Question
KK Limited is a company that manufactures made in Ghana clothes for the fashion industry. The fashion industry in Ghana is fast moving and consumer
KK Limited is a company that manufactures made in Ghana clothes for the fashion industry. The fashion industry in Ghana is fast moving and consumer demand can change quickly due to the emergence of new trends. KK Limited manufactures three items of clothing: the GEM A, the GEM B and the GEM C using the same resources but in different amounts. Budgeted information per unit is as follows: Selling price GEM A $ 250 GEM B $ 40 GEM C $ 100
Direct materials ($20 per cm) GEM A $ 100 GEM B $ 10 GEM C $ 30
Direct labour ($12 per hour) GEM A $ 36. GEM B $ 12. GEM C $27
Variable overheads.($3 per machine hrs) GEM A $9 GEM B $3 GEM C $6.75
Total fixed costs are $300,000 per month.
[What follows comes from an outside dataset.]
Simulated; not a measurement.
{"formula": "Rb2NaAlAs2", "space_group": "Ibam", "property": "refractive index and optical absorption", "method": {"name": "r²SCAN+rVV10 by independent particles, moved to HSE06's gap, without excitons, local fields, phonons or spin–orbit coupling", "program": "dft", "known_error": "In our tests on 54 crystals with direct gaps over 1.2 eV, it missed the refractive index measured below the gap by 3% on average, while Abbe numbers were about a quarter too high, and absorption near the edge was often only half the measured."}, "notes": ["The onsets share the error of HSE06's gap. In our tests on 150 semiconductors to which it gave 1 to 4 eV, HSE06 missed the measured gap by 0.3 eV on average, and was up to about 1 eV too narrow in ionic ones.", "The remaining notes are on the crystal's structure and ground state.", "The gap in r²SCAN+rVV10 is typically 20 to 30% too narrow, by our tests."], "caution": "Some of these results are doubtful; see the notes after them.", "values": {"refractive_index_at_long_wavelengths": 2.51, "electronic_permittivity": 6.28, "refractive_index_at_589_nm": 2.92, "refractive_index_at_589_nm_by_polarisation": {"along a": 2.91, "along b": 2.82, "along c": 3.02}, "birefringence_at_long_wavelengths": 0.101, "birefringence_at_589_nm": 0.202, "abbe_number": null, "onset_of_direct_absorption_at_1_per_μm_eV": 2.12, "onset_above_band_gap_eV": 0.29, "onset_of_direct_absorption_at_10_per_μm_eV": 2.71, "direct_absorption_at_589_nm_per_μm": 0.8, "efficiency_of_an_ideal_solar_cell_0.5_μm_thick_by_direct_absorption_percent": 16.7}, "structure": {"cell": {"a": 6.785, "b": 15.429, "c": 6.514}, "sites": [["Rb", "8j", 0.2303, 0.1751, 0], ["Na", "4a", 0, 0, 0.25], ["Al", "4b", 0.5, 0, 0.25], ["As", "8j", 0.2012, 0.4104, 0]], "relaxed_in": "r²SCAN+rVV10", "starting_structure": "a calculated one, made by putting other elements into a structure from the Materials Project or the Crystallography Open Database and relaxing it with the learned potential PET-OMat"}, "ground_state": {"method": "r²SCAN+rVV10", "program": "dft", "energy_above_hull_meV_per_atom": 0, "magnetic_order": "none"}, "notes_on_the_results": {"notes": ["Every transition is moved up by 0.26 eV, which makes the least direct gap 2.06 eV, as in HSE06. The band gap in HSE06 is 1.83 eV, and without phonons nothing is absorbed between the two.", "The transition across r²SCAN+rVV10's least direct gap, at Γ, is allowed: its Kane energy 2|p|²/m is 5.73 eV, as a mean over polarisations (8.4 along a, 0.00 along b and 8.8 along c). That is summed over the 2 transitions within about 0.03 eV of the lowest.", "Some polarisation reaches 1 per μm at 2.08 eV, and at 2.34 eV all of them do, a spread of 0.26 eV. By axis, it is first reached at 2.08 eV along a, 2.34 eV along b and 2.11 eV along c.", "Up to 9 eV, the mean ε₂, smoothed by 0.1 eV, has peaks of 7.2 at 3.5 eV and 11 at 4.4 eV.", "Light of 589 nm lies above the direct gap, so the index there is the real part of a complex one, which we haven't tested and which can change fast with the wavelength. The mean index rises by 0.3491 from 656 to 486 nm, for an Abbe number of 5.5, which doesn't count, since the crystal absorbs at or near those wavelengths.", "Sunlight (AM1.5G) offers 18.7 mA/cm² above the band gap of 1.83 eV, of which a film 500 nm thick on a mirror, with no reflection at its front, absorbs 11.9 by direct transitions. With only the radiative loss of a perfect absorber with that gap, a film's efficiency would be 16.7%."]}, "run_times": {"this_property": ["HSE06 single point with band energies (12 atoms, 32 k-points, bands at 6 k-points): 15 s on 16 vCPUs (AMD EPYC).", "r²SCAN+rVV10 single point with independent-particle optics (12 atoms, 48 k-points, 121 bands, k·p interpolation between the k-points): 79 s on 4 vCPUs (Intel Xeon).", "r²SCAN+rVV10 single point with independent-particle optics (12 atoms, 48 k-points, 1 k-point for the optics, 23 empty bands): 38 s on 4 vCPUs (Intel Xeon).", "Together these used 12 vCPU-minutes."]}}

Included in the original budget constructed at the start of the year, was the sales demand for the month of March as shown below: Demand in March units GEM A 2,000 GEM B 6,000 GEM C 4,000 After the original budget had been constructed, items of clothing GEM A, GEM B and GEM C have featured in a fashion magazine. As a result of this, a new customer (a fashion retailer), has ordered 1,000 units each of GEM A, GEM B and GEM C for delivery in March. The budgeted demand shown above does not include this order from the new customer. In March there will be limited resources available. Resources will be limited to:
Direct materials 14,500 cm Direct labour 30,000 hours
There will be no opening inventory of materials, work in progress or finished goods in March. REQUIRED: Produce a statement that shows the optimal production plan and the resulting profit or loss for March.